With the recent downturn in the real estate market across the country, both professional and amateur investors have entered the “house flipping” business. House flipping is when you purchase a property at below market value and then resell it for a profit. The most common causes for a property to be “distressed” or below market value is that it is a foreclosure, short sale, damaged or just abandoned for any number of reasons.
With all of the new investors entering the house flipping market the competition to get a good deal has significantly increased. This is driving up the prices of these distressed properties and shrinking profit margins. However if you do find a good deal for a house flip you should stop and ask yourself the following questions before proceeding with the purchase.
1) Did you hire a home inspection expert to check out the property and make sure there are no major repairs needed? Cosmetic fixups like having to repaint or replace a door or window are no big deal. But if your inspector tells you that the house needs a new roof, you are most likely going to want to pass on this property. Every repair eats into your profit margin so you need a qualified expert to tell you exactly what it is you are buying.
2) Does the property belong in the neighborhood where it resides? Every neighborhood has that one house known as the “white elephant”. It’s the house that just doesn’t belong with the rest of the herd because it is so different. Either it is overdeveloped or the wrong type of property. For example, you don’t want to buy a single family house that is in the middle of a block filled with high rise apartments. You don’t want to buy the odd-ball property on the block as it will be so much harder, if not impossible, to sell and make a profit on.
3) Do the recent sales, or “comps” in the neighborhood support the value you think you can get for the house when you go to sell it? If you pay $100,000 for a house that needs repairs and all of the other houses on the block are only selling for $110,000, then you are not going to make any money. You want to buy properties that are distressed, in need of repairs, and selling way below the market value of the rest of the neighborhood.
4) Will the repairs needed to make the property marketable be affordable? You want to make as few major repairs to a property as is absolutely necessary. And the last thing you want to do is start tearing down walls or expanding the house. This is what turns a profitable flip into a money pit. Leave the heavy lifting of remodeling and customizing the house to the people you sell it to. You just need to make the house look pretty.
5) Can you make your repairs to the house in the shortest amount of time possible? This is very important because every month you spend fixing the property you have carrying costs and expenses associated with owning that property. These are the hidden figures that can eat away at your profit margin. If a house does need significant repairs, make sure you budget in these carrying costs when determining how much to pay for the house. Also, make sure you have the time commitment to get the work done. Don’t buy a house that needs five months work of work if in three months you plan on going on vacation!
6) Is the property located in an area where there are buyers and houses turn over regularly? It’s very easy to at first look find a property and think this is a steal after looking at the comps. What you need to also look at is how old are the comps? When was the last house sold in the neighborhood? How many houses in that neighborhood sell every month? A great price on a house does you no good if it’s going to take you six months to sell it.

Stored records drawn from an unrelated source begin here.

Si₂Ta (P6₂22), Ta interstitial, near-⟨1-22⟩ Ta-Si split interstitial on the Si site
functional: PBEsol + dilute-defect thermodynamics with r²SCAN vibrations
remark: not checked against measurements
lg c_d at thermal equilibrium, 400 °C, stoichiometric material, c_d per lattice site: -48.0
log₁₀ of the thermal-equilibrium defect concentration per lattice site at 400 °C for an 0.2 at.% Si excess: -60.9
log₁₀ of the thermal-equilibrium defect concentration per lattice site at 400 °C for an 0.2 at.% Ta excess: -34.9

cubic O₃Y₂ (Ia3̄), As-for-Y substitution, substitutional 8a site bonded to 6 O, mean bond length at the site 2.28 Å, atoms exchanged with the pure elemental phases
functional: rev-vdW-DF2 with HSE06 band edges
remark: not checked against measurements
formation energy for E_F in the middle of the band gap: 7.09 eV
q minimizing the formation energy E_f(q) at E_F = E_g/2 above the VBM: 0.00 e

amorphous In-Zn-O with In:Zn = 1:3, Zn atom (bonded to 5 O; to 4 O without the defect; 3.61 Å from the defect) at an O vacancy (charge +2; the missing O was bonded to 1 In and 3 Zn; nearest metals Zn at 2.0 Å, Zn at 2.3 Å, In at 2.6 Å, Zn at 2.7 Å and Zn at 3.3 Å)
functional: r2SCAN
remark: such values missed their lab check; a learned potential made the glass
C_Q(⁶⁷Zn): -13.1 MHz
EFG tensor asymmetry: 0.62

Al₃Zr₄ (P6/mmm), Zr–vacancy pair on the Al sublattice
functional: RPBE
remark: the same calculation in r2SCAN missed its lab check on diffusion in compounds
effective formation energy at 300 °C and exact stoichiometry: 2.55 eV

reaction Mo(N(CH3)2)4(g) + 8/3 NH3(g) → Mo(s) + 10/3 N2(g) + 8 CH4(g)
functional: r²SCAN+rVV10//rev-vdW-DF2
remark: this method missed its lab check, putting depositions too far uphill
electronic energy of reaction: -3.61 eV
reaction Gibbs energy at 200 °C with all gaseous species at partial pressures of 1 bar: -9.33 eV
reaction Gibbs energy at 300 °C with all gaseous species at partial pressures of 1 bar: -10.37 eV
reaction Gibbs energy at 400 °C with all gaseous species at partial pressures of 1 bar: -11.40 eV

Zn(C₂H₅)F on the (111) surface of iridium
functional: RPBE//rev-vdW-DF2
remark: the same calculation in rev-vdW-DF2 missed its lab check; some starts fell apart, so it may be short-lived
E_ad (negative = bound): -0.40 eV
formation energy referenced to solid Zn and gas-phase CH₄, HF and H₂: 1.26 eV

Si(001) 2×1 surface, H-terminated away from the reaction site, with one C atom immediately beneath the site, reaction Si2H6(g) → SiH3* + SiH3* (dissociative adsorption) at the two atoms of one dimer (bare Si and bare Si), periodic surface cell, 2.36 nm²
functional: rev-vdW-DF2//r²SCAN+rVV10
remark: not checked against measurements
E_ads of the unreacted molecule (negative = bound): -0.47 eV
product energy referenced to the separated reactants: -2.50 eV

amorphous HfO2 with 6.7 OH per nm², reaction MoO2Cl2 → MoO2Cl* + Cl* at a full inhibitor layer of (dimethylamino)trimethylsilane (bound by SiMe3(NMe2) + H* → SiC3H9* + C2H7N; 2.5 per nm²), 1.19 nm² cell, gas at 10 Pa
functional: transition-state theory on r²SCAN+rVV10
remark: not checked against measurements; in the adsorbed product the ligand only bridges to the surface; one patch of a glass that a learned potential made; the product can fall back, so it assumes a further step that takes 1 s; with estimated vibrations
log₁₀ of the net reaction rate per surface site (s⁻¹) at 250 °C, side reactions ignored: -8.8
log₁₀ of the net reaction rate per surface site (s⁻¹) at 400 °C, side reactions ignored: -9.9
log₁₀ of the net reaction rate per surface site (s⁻¹) at 550 °C, side reactions ignored: -10.6

InN (P6₃mc), silicon on a nitrogen site at an I1-type (0001) stacking fault, charge state -1
functional: PBEsol on r²SCAN geometries
remark: not checked against measurements
dopant segregation energy at the site closest to the fault plane, taken from the side of the polar fault with the lower dopant energy, negative values meaning segregation is favored: -0.071 eV

free-standing monolayer h-BN with a four-atom hole (one N and its three neighbours) whose 6 rim atoms are O-substituted, plus one adsorbed Cr atom, at the top of the penetration barrier
functional: r²SCAN+rVV10
structural deformation energy of the sheet: 0.09 eV

gaseous LaCl3(PH3), name: trichloro(phosphine)lanthanum
functional: binary-encounter-Bethe (BEB) theory on Hartree-Fock orbitals with an ωB97M-V threshold
remark: not checked against measurements; Hartree-Fock's electronic state may differ from DFT's
total electron impact ionisation cross-section at 12 eV: 0.473 Å²
total electron impact ionisation cross-section at 15 eV: 3.40 Å²
total electron impact ionisation cross-section at 20 eV: 8.24 Å²
total electron impact ionisation cross-section at 30 eV: 14.1 Å²
total electron impact ionisation cross-section at 50 eV: 18.6 Å²
total electron impact ionisation cross-section at 70 eV: 19.2 Å²

gas-phase reaction HN(CH3)2 + cyclo[OSiH2OSiH2] → CH3N(CH3)SiH2OSiH2OH, second reactant: a molecular model of a siloxane ring of two Si; surface modeled: silica
functional: PW6B95-D3(BJ)//ωB97X-D3(BJ)
remark: not checked against measurements
enthalpy change from reactants to products at 298 K: -82.3 kJ/mol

7) Do you need to hire a professional contractor to do the repairs? We all like to think of ourselves as handymen or women. That we can fix anything and why do I need to pay someone to do something I can do myself. Most of the house flipping disasters I have seen were caused by homeowners who decided all of a sudden they were professional builders. It’s great to think you can tile a bathroom floor all by yourself. It’s another thing to actually go out and do it. These are people who are dollar smart but penny foolish. Don’t take on more than you can handle.
These questions will give you a guideline of what makes a good flip. If you take the time to answer them before you buy you will have a much greater chance at successfully making a profit on your investment.